Made as a response to the situations prevailing during “Formal Interference”, Florence, May 6th – 19th 2014.

“This project aims to resist and challenge the legitimacy of an aestheticizing rhetoric that can be insidiously authoritative… The project, featuring 8 public interventions over 8 days, is scheduled for May 2014. Formal Interference will include new works by 5 UK based artists, CAAPO & Spazi Docili. Documentation of all the interventions will be shown together in a gallery based exhibition on completion of the public intervention series. CAAPO has devised an additional set of dialogue and film events to accompany the public and gallery based programme: This will create an opportunity for the artists to develop an interest in the project content with a wider audience.” CAAPO

I intended to make a participatory artwork by talking to locals and tourists on the streets of Florence and offering them my mobile phone to tweet a message on my Twitter account. I wanted to collect one hundred messages to weave into a Decameron for the 21st century. Alongside this process, I was performing in the main Florentine piazzas as part of CAAPO, but the difficulties of doing this became very apparent when our work was halted by the police.

By working alongside and having discussions with Spazi Docilli, I was able to develop an appreciation of some of the cultural difficulties and restrictions in place throughout Florence, and how much the city’s important heritage conflicts with its ability to be contemporary. When researching the location of the exhibition from my home in Cardiff, I felt that the area was a kind of living museum, and this feeling was reinforced by our concerns over what we can and cannot do in the city’s public areas.

I noticed that the signage for the city featured a red fleurs-de-lis and the words Comune di Firenze.
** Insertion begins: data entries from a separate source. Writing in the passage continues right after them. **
DFT results

## cubic In26TlP27 (F-43m)
r²SCAN results
ion-clamped dielectric constant (r²SCAN): 9.84

## monoclinic Gd2GeO5 (P2_1/c), neutral Ge vacancy
r²SCAN results
change in net spin moment caused by a single vacancy: 2 μB

## stannite-type SnHgCu2Te4
r²SCAN+rVV10 results
density: 6.67 g/cm³
signed distance to the hull of all other phases (positive above): 2 meV atom⁻¹
E_coh per atom: 2.95 eV/atom
N(E_F): 0.03 per eV per atom
measured: density 6.81 g/cm³ (tetragonal, calculated from X-ray cell)

## sulvanite copper tantalum sulfide (100)
r²SCAN results
ionisation energy: 4.77 eV

## rhombohedral Sn18Zr30ScSi5 (R-3m)
r²SCAN results
bulk modulus B: 113 GPa

## wurtzite-stannite MgCu2SiS4 (010)
the study of adsorption in HSE06+D4 (starting from r²SCAN's structures) results
energy change on hydrogen adsorption using the HSE06 hybrid functional with Grimme's D4 dispersion: 1.53 eV

## rhombohedral LaSiTe3 (R-3)
r²SCAN results
density: 4.82 g/cm³
signed distance to the hull of all other phases (positive above): 74 meV atom⁻¹
E_coh per atom: 4.03 eV/atom

## orthorhombic V2Bi24O41 (P222), Tc on the Bi site
the study of a defect (r²SCAN, against HSE06's band edges) results
defect formation energy at mid-gap under the most favorable growth conditions: 0.10 eV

I understand that the Italian word Comune means something like a town council, but I mistook it for the English word Commune with its connotations of liberal, socialist or perhaps even utopian politics. I was told that the fleurs-de-lis is inviolable; people have to be very careful how they use the symbol. This attitude seemed very much at odds with my initial misunderstanding between commune and comune, and the thought of a Florence Free State started to develop.

The pyramidal structure is designed to be a cultural information point or monument for visitors to the Libero Commune di Firenze; a structure for a non-government that uses stencil graffiti as it’s official language of communication. The front face has cultural orientation information, so that visitors know what may be approved of (babies – forwards 10!) and what is frowned upon (fascism – back 10!). There is no irony in having a pyramid as an icon of an anarchistic state because any anarchistic situation would quickly create hierarchies as the strongest push their way to the top.

The tweets from the streets of Florence then became a ready-made, imported from a project that was superseded by the pressing need to respond to my surroundings, into the official communication channel of the Libero Commune di Firenze. Some of the messages were détourned so that they appeared to be from visitors to the Free State of Florence, others were left unmolested to provide some veracity.

The Libero Commune di Firenze uses the anglicised form of Commune in order to evoke the radical sense of the word that I understand from English, rather than the ‘community government’ that I understand from the Italian.